A slow, casual start with your attention on everything but your work usually leads to unproductive behavior through the day until the tempo is broken by some firefighting or rushed requirements from your colleagues, your boss. In contrast if you love to attack your work early with enthusiasm and gusto you are likely to make the most of your work day.
One of the first things I do with my clients in my coaching work is to make them aware of their current behavior. So think about your own working style. Do you usually start with a productive mindset and then stay so through the morning. How are your energy levels post lunch, after coffee breaks and towards end of the day. What about interruptions, how many do you have to put up with, how many have you consciously reduced, eliminated.
Observe your productive behavior patterns, when do you feel your best, when does your energy peak, when are you full of ideas, when do you have the most motivation to work. Also look at what sucks away your energy, where are you being unproductive and what could be triggering that.
What are your learnings? How could you use the same to be even more productive?
Awareness is the first step towards being highly productive at the workplace.

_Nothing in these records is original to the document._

Relaxed structures: P4/nmm CaHI(001) on P-3m1 CaMg2Sb2(0001)

6 cells of CaHI(001) on 5 of CaMg2Sb2(0001), with [010] along [1-100]; the film is strained by +0.4% and −3.4% in the plane and +2.3% along its normal. The learned potential PET-MAD placed the film on the substrate, for up to three pairs of terminations. DFT then relaxed up to 6 Å on each side of the interface, with the rest of the substrate held and the rest of the film rigid, and the same atoms of each slab alone.

The interface (51 Ca, 36 H, 36 I, 30 Mg and 30 Sb atoms), relaxed in r2SCAN+rVV10:
183
Lattice="0 8.0572 0 -11.6295 -4.0286 0 0 0 60.48" pbc="T T F"
Mg -9.306 -2.681 6.819
Mg -6.981 1.347 6.819
Mg -2.329 1.347 6.819
Mg -4.655 5.376 6.819
Mg -0.003 5.376 6.819
Sb -6.979 -1.34 7.413
Sb -9.305 2.689 7.413
Sb -4.653 2.689 7.413
Sb -0.001 2.689 7.413
Sb -2.327 6.717 7.413
Ca -11.626 -4.027 9.37
Ca -9.3 0.002 9.37
Ca -4.648 0.002 9.37
Ca -6.974 4.031 9.37
Ca -2.322 4.031 9.37
Sb -9.304 -2.686 11.197
Sb -6.978 1.343 11.197
Sb -2.326 1.343 11.197
Sb -4.652 5.371 11.197
Sb 0 5.371 11.197
Mg -6.978 -1.343 12.124
Mg -9.304 2.686 12.124
Mg -4.652 2.686 12.124
Mg 0 2.686 12.124
Mg -2.326 6.714 12.124
Mg -9.304 -2.686 14.102
Mg -6.978 1.343 14.102
Mg -2.326 1.343 14.102
Mg -4.652 5.371 14.102
Mg 0 5.371 14.102
Sb -6.978 -1.343 15.029
Sb -9.304 2.686 15.029
Sb -4.652 2.686 15.029
Sb 0 2.686 15.029
Sb -2.326 6.714 15.029
Ca -9.304 0 16.882
Ca -4.652 0 16.882
Ca 0 0 16.882
Ca -6.978 4.029 16.882
Ca -2.326 4.029 16.882
Sb -9.304 -2.686 18.734
Sb -6.978 1.343 18.734
Sb -2.326 1.343 18.734
Sb -4.652 5.371 18.734
Sb 0 5.371 18.734
Mg -6.978 -1.343 19.662
Mg -9.304 2.686 19.662
Mg -4.652 2.686 19.662
Mg 0 2.686 19.662
Mg -2.326 6.714 19.662
Mg -9.304 -2.686 21.64
Mg -6.978 1.343 21.64
Mg -2.326 1.343 21.64
Mg -4.652 5.371 21.64
Mg 0 5.371 21.64
Sb -6.977 -1.346 22.56
Sb -9.304 2.683 22.56
Sb -4.652 2.682 22.565
Sb 0.001 2.682 22.566
Sb -2.326 6.712 22.559
Ca -9.301 -0.002 24.398
Ca -4.654 -0.019 24.399
Ca -6.981 4.026 24.398
Ca -2.326 4.035 24.397
Ca 0.001 8.038 24.399
Sb -9.28 -2.695 26.311
Sb -7.004 1.333 26.312
Sb -2.328 1.333 26.296
Sb -4.641 5.362 26.335
Sb -0.013 5.362 26.335
Mg -11.617 -1.355 26.918
Mg -4.666 2.674 26.919
Mg -6.961 -1.346 26.987
Mg -9.322 2.683 26.988
Mg -2.327 6.715 27.003
I -10.086 -0.926 30.138
I -6.209 -0.933 30.119
I -10.063 3.095 30.118
I -6.185 3.103 30.137
I -2.321 7.125 30.128
I -2.321 3.111 30.16
Ca -8.138 1.082 31.728
Ca -4.262 1.094 31.738
Ca -0.381 1.094 31.738
Ca -8.133 5.111 31.728
Ca -4.26 5.103 31.732
Ca -0.383 5.102 31.732
H -8.135 -0.932 32.945
H -4.262 -0.929 32.936
H -8.137 3.096 32.944
H -0.381 7.128 32.935
H -10.072 -2.954 32.959
H -10.073 1.086 32.963
H -6.2 1.075 32.959
H -2.321 1.071 32.96
H -4.261 3.095 32.96
H -0.381 3.095 32.96
H -6.199 5.114 32.963
H -2.321 5.12 32.967
Ca -10.072 -0.933 34.188
Ca -6.198 -0.934 34.194
Ca -10.073 3.094 34.194
Ca -6.199 3.096 34.188
Ca -2.321 3.097 34.186
Ca -2.321 7.122 34.195
I -8.136 1.08 35.78
I -4.259 1.08 35.78
I -0.383 1.08 35.78
I -8.136 5.109 35.78
I -4.259 5.109 35.78
I -0.383 5.109 35.78
I -10.074 -0.934 39.04
I -6.198 -0.934 39.04
I -10.074 3.095 39.04
I -6.198 3.095 39.04
I -2.321 3.095 39.04
I -2.321 7.123 39.04
Ca -8.136 1.08 40.648
Ca -4.259 1.08 40.648
Ca -0.383 1.08 40.648
Ca -8.136 5.109 40.648
Ca -4.259 5.109 40.648
Ca -0.383 5.109 40.648
H -10.074 -2.948 41.891
H -8.136 -0.934 41.891
H -4.259 -0.934 41.891
H -10.074 1.08 41.891
H -6.198 1.08 41.891
H -2.321 1.08 41.891
H -8.136 3.095 41.891
H -4.259 3.095 41.891
H -0.383 3.095 41.891
H -6.198 5.109 41.891
H -2.321 5.109 41.891
H -0.383 7.123 41.891
Ca -10.074 -0.934 43.134
Ca -6.198 -0.934 43.134
Ca -10.074 3.095 43.134
Ca -6.198 3.095 43.134
Ca -2.321 3.095 43.134
Ca -2.321 7.123 43.134
I -8.136 1.08 44.743
I -4.259 1.08 44.743
I -0.383 1.08 44.743
I -8.136 5.109 44.743
I -4.259 5.109 44.743
I -0.383 5.109 44.743
I -10.074 -0.934 48.002
I -6.198 -0.934 48.002
I -10.074 3.095 48.002
I -6.198 3.095 48.002
I -2.321 3.095 48.002
I -2.321 7.123 48.002
Ca -8.136 1.08 49.611
Ca -4.259 1.08 49.611
Ca -0.383 1.08 49.611
Ca -8.136 5.109 49.611
Ca -4.259 5.109 49.611
Ca -0.383 5.109 49.611
H -8.124 -0.933 50.835
H -4.248 -0.933 50.835
H -8.124 3.095 50.835
H -4.248 3.095 50.835
H -0.371 3.095 50.835
H -0.371 7.124 50.835
H -10.075 -2.956 50.85
H -10.075 1.073 50.85
H -6.199 1.073 50.85
H -2.322 1.073 50.85
H -6.199 5.101 50.85
H -2.322 5.101 50.85
Ca -10.062 -0.943 52.085
Ca -6.185 -0.943 52.085
Ca -10.062 3.086 52.085
Ca -6.185 3.086 52.085
Ca -2.309 3.086 52.085
Ca -2.309 7.114 52.085
I -8.122 1.073 53.707
I -4.245 1.073 53.707
I -0.369 1.073 53.707
I -8.122 5.102 53.707
I -4.245 5.102 53.707
I -0.369 5.102 53.707

The strained slab of P4/nmm CaHI(001) alone (36 Ca, 36 H and 36 I atoms), relaxed in r2SCAN+rVV10:
108
Lattice="0 8.0572 0 -11.6295 -4.0286 0 0 0 38.4" pbc="T T F"
I -10.073 -0.948 7.4
I -6.195 -0.947 7.401
I -10.071 3.082 7.401
I -6.195 3.08 7.401
I -2.319 3.08 7.401
I -2.32 7.109 7.402
Ca -8.136 1.067 9.019
Ca -4.259 1.068 9.021
Ca -0.382 1.067 9.02
Ca -8.135 5.096 9.018
Ca -4.259 5.095 9.02
Ca -0.383 5.095 9.018
H -8.134 -0.949 10.248
H -4.258 -0.949 10.248
H -8.134 3.079 10.247
H -4.258 3.08 10.248
H -0.381 3.079 10.247
H -0.381 7.108 10.248
H -10.074 -2.961 10.261
H -10.075 1.067 10.261
H -6.199 1.068 10.261
H -2.321 1.067 10.261
H -6.198 5.095 10.262
H -2.321 5.095 10.262
Ca -10.073 -0.948 11.492
Ca -6.196 -0.949 11.49
Ca -10.073 3.08 11.489
Ca -6.197 3.081 11.491
Ca -2.32 3.081 11.492
Ca -2.32 7.109 11.489
I -8.132 1.065 13.073
I -4.255 1.065 13.073
I -0.379 1.065 13.073
I -8.132 5.093 13.073
I -4.255 5.093 13.073
I -0.379 5.093 13.073
I -10.07 -0.95 16.333
I -6.194 -0.949 16.333
I -10.07 3.079 16.333
I -6.194 3.079 16.333
I -2.317 3.079 16.333
I -2.317 7.108 16.333
Ca -8.132 1.065 17.941
Ca -4.255 1.065 17.941
Ca -0.379 1.065 17.941
Ca -8.132 5.093 17.941
Ca -4.255 5.093 17.941
Ca -0.379 5.093 17.941
H -10.07 -2.964 19.184
H -8.132 -0.95 19.184
H -4.255 -0.95 19.184
H -10.07 1.065 19.184
H -6.194 1.065 19.184
H -2.317 1.065 19.184
H -8.132 3.079 19.184
H -4.255 3.079 19.184
H -0.379 3.079 19.184
H -6.194 5.093 19.184
H -2.317 5.093 19.184
H -0.379 7.108 19.184
Ca -10.07 -0.95 20.427
Ca -6.194 -0.949 20.427
Ca -10.07 3.079 20.427
Ca -6.194 3.079 20.427
Ca -2.317 3.079 20.427
Ca -2.317 7.108 20.427
I -8.132 1.065 22.036
I -4.255 1.065 22.036
I -0.379 1.065 22.036
I -8.132 5.093 22.036
I -4.255 5.093 22.036
I -0.379 5.093 22.036
I -10.07 -0.95 25.295
I -6.194 -0.949 25.295
I -10.07 3.079 25.295
I -6.194 3.079 25.295
I -2.317 3.079 25.295
I -2.317 7.108 25.295
Ca -8.132 1.065 26.904
Ca -4.255 1.065 26.904
Ca -0.379 1.065 26.904
Ca -8.132 5.093 26.904
Ca -4.255 5.093 26.904
Ca -0.379 5.093 26.904
H -10.071 -2.971 28.143
H -8.121 -0.949 28.128
H -4.244 -0.949 28.128
H -10.071 1.057 28.143
H -6.195 1.057 28.143
H -2.318 1.057 28.143
H -8.121 3.08 28.128
H -4.244 3.08 28.128
H -0.368 3.08 28.128
H -6.195 5.086 28.143
H -2.318 5.086 28.143
H -0.368 7.108 28.128
Ca -10.058 -0.959 29.378
Ca -6.182 -0.959 29.378
Ca -10.058 3.07 29.378
Ca -6.182 3.07 29.378
Ca -2.305 3.07 29.378
Ca -2.305 7.099 29.378
I -8.118 1.057 31
I -4.242 1.058 31
I -0.365 1.058 31
I -8.118 5.086 31
I -4.242 5.086 31
I -0.365 5.086 31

‘In order to cause a shadow to disappear, you must throw light on it’
~ Shakti Gawain
Well begun is half done
When you get into the workplace, begin quickly, focus, concentrate, reduce the number of interruptions, work in capsules of time and take few breaks. This way you will use your energy well, get most of your work done early and have some buffer time for unavoidable, rushed, last minute requests, tasks that are bound to come your way.

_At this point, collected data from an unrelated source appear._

Relaxed structures: Fm-3m Al(100) on Pnnm RuSb2(010)

15 cells of Al(100) on 6 of RuSb2(010), with [053] along [103]; the film is strained by −0.1% and −3.4% in the plane and +2.2% along its normal. The learned potential PET-MAD placed the film on the substrate, for up to three pairs of terminations. DFT then relaxed up to 6 Å on each side of the interface, with the rest of the substrate held and the rest of the film rigid, and the same atoms of each slab alone.

The interface (Al90Ru42Sb84), relaxed in r2SCAN+rVV10:
216
Lattice="9.6037 5.9599 0 -9.6037 5.9599 0 0 0 48" pbc="T T F"
Sb -4.803 4.1 6.919
Sb -1.602 4.1 6.919
Sb 1.599 4.1 6.919
Sb 4.801 4.1 6.919
Sb -1.602 10.06 6.919
Sb 1.599 10.06 6.919
Ru -6.401 5.875 8.058
Ru -3.2 5.875 8.058
Ru 0.001 5.875 8.058
Ru 3.203 5.875 8.058
Ru 6.404 5.875 8.058
Ru 0.001 11.835 8.058
Sb -1.598 1.877 8.834
Sb 1.603 1.877 8.834
Sb -4.799 7.837 8.834
Sb -1.598 7.837 8.834
Sb 1.603 7.837 8.834
Sb 4.804 7.837 8.834
Sb -6.404 4.862 10.362
Sb -3.203 4.862 10.362
Sb -0.002 4.862 10.362
Sb 3.2 4.862 10.362
Sb 6.401 4.862 10.362
Sb -0.002 10.822 10.362
Ru -1.604 2.97 11.276
Ru 1.597 2.97 11.276
Ru -4.805 8.929 11.276
Ru -1.604 8.929 11.276
Ru 1.598 8.929 11.276
Ru 4.799 8.929 11.276
Sb 0 1.085 12.228
Sb -6.403 7.045 12.228
Sb -3.201 7.045 12.228
Sb 0 7.045 12.228
Sb 3.201 7.045 12.228
Sb 6.403 7.045 12.228
Sb -4.802 4.065 13.68
Sb -1.601 4.065 13.68
Sb 1.601 4.065 13.68
Sb 4.802 4.065 13.68
Sb -1.601 10.025 13.68
Sb 1.601 10.025 13.68
Ru 0 0 14.628
Ru -6.403 5.96 14.628
Ru -3.201 5.96 14.628
Ru 0 5.96 14.628
Ru 3.201 5.96 14.628
Ru 6.403 5.96 14.628
Sb -1.601 1.895 15.576
Sb 1.601 1.895 15.576
Sb -4.802 7.855 15.576
Sb -1.601 7.855 15.576
Sb 1.601 7.855 15.576
Sb 4.802 7.855 15.576
Sb -6.403 4.875 17.029
Sb -3.201 4.875 17.029
Sb 0 4.875 17.029
Sb 3.201 4.875 17.029
Sb 6.403 4.875 17.029
Sb 0 10.835 17.029
Ru -4.802 2.98 17.977
Ru -1.601 2.98 17.977
Ru 1.601 2.98 17.977
Ru 4.802 2.98 17.977
Ru -1.601 8.94 17.977
Ru 1.601 8.94 17.977
Sb 0 1.085 18.925
Sb -6.403 7.045 18.925
Sb -3.201 7.045 18.925
Sb 0 7.045 18.925
Sb 3.201 7.045 18.925
Sb 6.403 7.045 18.925
Sb -4.802 4.065 20.377
Sb -1.601 4.065 20.377
Sb 1.601 4.065 20.377
Sb 4.802 4.065 20.377
Sb -1.601 10.025 20.377
Sb 1.601 10.025 20.377
Ru 0 0 21.325
Ru -6.403 5.96 21.325
Ru -3.201 5.96 21.325
Ru 0 5.96 21.325
Ru 3.201 5.96 21.325
Ru 6.403 5.96 21.325
Sb -1.601 1.895 22.273
Sb 1.601 1.895 22.273
Sb -4.802 7.855 22.273
Sb -1.601 7.855 22.273
Sb 1.601 7.855 22.273
Sb 4.802 7.855 22.273
Sb -6.403 4.875 23.725
Sb -3.201 4.875 23.725
Sb 0 4.875 23.725
Sb 3.201 4.875 23.725
Sb 6.403 4.875 23.725
Sb 0 10.835 23.725
Ru -1.606 8.932 24.645
Ru -1.593 2.974 24.652
Ru 1.612 3.011 24.709
Ru 4.784 2.974 24.66
Ru 1.608 8.916 24.72
Ru 4.783 8.938 24.687
Sb 0.022 1.095 25.593
Sb -6.425 7.043 25.644
Sb -3.228 7.044 25.569
Sb -0.029 7.035 25.644
Sb 6.41 7.059 25.586
Sb 3.232 7.03 25.682
Sb -1.658 4.133 26.937
Sb -1.573 10.093 26.929
Sb 4.84 4.153 26.961
Sb -4.867 4.072 27.066
Sb 1.616 9.974 27.144
Sb 1.608 4.323 27.152
Ru -3.349 5.972 28.001
Ru 6.532 5.965 28.002
Ru 0.011 11.876 28.013
Ru -0.331 5.963 28.089
Ru -6.437 5.978 28.161
Ru 3.536 5.959 28.206
Sb 1.513 1.989 28.807
Sb -4.843 7.953 28.778
Sb -1.72 7.966 28.797
Sb -1.581 1.964 28.853
Sb 1.622 7.606 29.018
Sb 4.901 7.969 29.082
Al -2.007 4.835 29.764
Al 5.27 5.13 29.94
Al 7.986 5.061 29.875
Al -4.714 5.07 30.063
Al 1.024 10.96 30.2
Al 2.769 5.217 30.665
Al 0.103 5.955 30.761
Al -6.646 6.707 31.06
Al 2.87 9.13 31.14
Al 1.089 3.126 31.227
Al -0.802 8.876 31.245
Al -3.065 2.952 31.253
Al -2.858 6.954 31.291
Al -4.871 8.879 31.283
Al -0.868 1.154 31.396
Al 4.792 5.037 32.907
Al 2.889 6.984 32.955
Al -0.967 10.959 33.021
Al -2.878 4.975 33.116
Al 6.674 6.947 33.118
Al -2.864 8.983 33.135
Al 1.056 0.977 33.156
Al 2.897 3.003 33.193
Al -0.933 3.099 33.179
Al -6.707 4.973 33.177
Al 1.008 5.025 33.15
Al -4.813 6.9 33.158
Al -0.899 6.94 33.163
Al 1.002 8.985 33.197
Al 4.764 8.962 33.196
Al 4.78 6.938 35.144
Al -0.957 1.001 35.165
Al -2.875 2.974 35.202
Al 0.951 2.989 35.228
Al 4.839 3.007 35.201
Al -4.766 4.991 35.2
Al -0.959 5.012 35.22
Al 2.917 4.975 35.157
Al 6.743 4.995 35.172
Al -6.7 6.977 35.235
Al -2.868 6.981 35.203
Al 1.007 6.967 35.179
Al -0.942 8.962 35.205
Al 2.897 8.956 35.239
Al 0.957 10.961 35.178
Al 0.975 1.007 37.229
Al -4.787 2.994 37.229
Al -0.945 2.994 37.229
Al 2.896 2.994 37.229
Al -6.708 4.981 37.229
Al -2.866 4.981 37.229
Al 0.975 4.981 37.229
Al 4.817 4.981 37.229
Al -4.787 6.967 37.229
Al -0.945 6.967 37.229
Al 2.896 6.967 37.229
Al 6.738 6.967 37.229
Al -2.866 8.954 37.229
Al 0.975 8.954 37.229
Al -0.945 10.941 37.229
Al -0.945 1.007 39.274
Al -2.865 2.994 39.274
Al 0.976 2.994 39.274
Al 4.818 2.994 39.274
Al -4.786 4.98 39.274
Al -0.945 4.98 39.274
Al 2.897 4.98 39.274
Al 6.738 4.98 39.274
Al -6.707 6.967 39.274
Al -2.865 6.967 39.274
Al 0.976 6.967 39.274
Al 4.818 6.967 39.274
Al -0.945 8.953 39.274
Al 2.897 8.953 39.274
Al 0.976 10.94 39.274
Al 0.977 1.006 41.332
Al -4.785 2.993 41.332
Al -0.944 2.993 41.332
Al 2.898 2.993 41.332
Al -6.706 4.979 41.332
Al -2.864 4.979 41.332
Al 0.977 4.979 41.332
Al 4.819 4.979 41.332
Al -4.785 6.966 41.332
Al -0.944 6.966 41.332
Al 2.898 6.966 41.332
Al 6.739 6.966 41.332
Al -2.864 8.953 41.332
Al 0.977 8.953 41.332
Al -0.944 10.939 41.332

The strained slab of Fm-3m Al(100) alone (Al90), relaxed in r2SCAN+rVV10:
90
Lattice="9.6037 5.9599 0 -9.6037 5.9599 0 0 0 24" pbc="T T F"
Al -0.978 0.895 6.829
Al -2.898 2.882 6.829
Al 0.943 2.882 6.829
Al -4.819 4.869 6.829
Al -0.978 4.869 6.829
Al 2.864 4.869 6.829
Al 6.705 4.869 6.829
Al -6.74 6.855 6.829
Al -2.898 6.855 6.829
Al 0.943 6.855 6.829
Al 4.785 6.855 6.829
Al -4.819 8.842 6.829
Al -0.978 8.842 6.829
Al 2.864 8.842 6.829
Al 0.943 10.829 6.829
Al 0.943 0.895 8.907
Al -0.978 2.882 8.907
Al 2.864 2.882 8.907
Al -6.74 4.868 8.907
Al -2.899 4.868 8.907
Al 0.943 4.868 8.907
Al 4.784 4.868 8.907
Al -4.819 6.855 8.907
Al -0.978 6.855 8.907
Al 2.864 6.855 8.907
Al 6.705 6.855 8.907
Al -2.899 8.842 8.907
Al 0.943 8.842 8.907
Al 4.784 8.842 8.907
Al -0.978 10.828 8.907
Al -0.978 0.895 10.993
Al -2.898 2.882 10.993
Al 0.943 2.882 10.993
Al -4.819 4.868 10.993
Al -0.978 4.868 10.993
Al 2.864 4.868 10.993
Al 6.705 4.868 10.993
Al -6.74 6.855 10.993
Al -2.899 6.855 10.993
Al 0.943 6.855 10.993
Al 4.784 6.855 10.993
Al -4.819 8.842 10.993
Al -0.978 8.842 10.993
Al 2.864 8.842 10.993
Al 0.943 10.828 10.993
Al 0.943 0.895 13.02
Al -0.978 2.882 13.02
Al 2.863 2.882 13.02
Al -6.74 4.868 13.02
Al -2.899 4.868 13.02
Al 0.943 4.868 13.02
Al 4.784 4.868 13.02
Al -4.82 6.855 13.02
Al -0.978 6.855 13.02
Al 2.863 6.855 13.02
Al 6.705 6.855 13.02
Al -2.899 8.841 13.02
Al 0.943 8.841 13.02
Al 4.784 8.841 13.02
Al -0.978 10.828 13.02
Al -0.978 0.894 15.065
Al -2.898 2.881 15.065
Al 0.943 2.881 15.065
Al -4.819 4.868 15.065
Al -0.978 4.868 15.065
Al 2.864 4.868 15.065
Al 6.706 4.868 15.065
Al -6.74 6.854 15.065
Al -2.898 6.854 15.065
Al 0.943 6.854 15.065
Al 4.785 6.854 15.065
Al -4.819 8.841 15.065
Al -0.978 8.841 15.065
Al 2.864 8.841 15.065
Al 0.943 10.828 15.065
Al 0.944 0.894 17.123
Al -0.977 2.88 17.123
Al 2.865 2.88 17.123
Al -6.739 4.867 17.123
Al -2.897 4.867 17.123
Al 0.944 4.867 17.123
Al 4.786 4.867 17.123
Al -4.818 6.854 17.123
Al -0.977 6.854 17.123
Al 2.865 6.854 17.123
Al 6.706 6.854 17.123
Al -2.897 8.84 17.123
Al 0.944 8.84 17.123
Al 4.786 8.84 17.123
Al -0.977 10.827 17.123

Another effective habit is to spend a few minutes planning and prioritizing the next day before you wind up the current one. You then have the advantage to start working on the most important tasks as soon as you walk in thus getting a head start and
making the most of your energy.
Change what matters
Becoming highly productive does not happen by accident. It needs reflection, planning and change. Identify what has to change and how it will improve your productivity before you even begin. Let your revised approach be based on feedback, performance data and facts. Ensure changes you are making are those that lead to better results. Work to become a shining example of someone who understands the value of time, energy and uses it wisely.
In closing, ever heard of a leisurely run brainstorming session to generate ideas?
Highly unlikely, isn’t it?
Productivity loves speed.
Points to ponder
1. How would you benefit by being more productive at work?
2. How would your team, your firm benefit from your increased productivity?
3. What can you start doing from today to be more productive?
4. What can you stop doing from today to be more productive?
5. Who could help you be more productive, your boss, a coach, a colleague?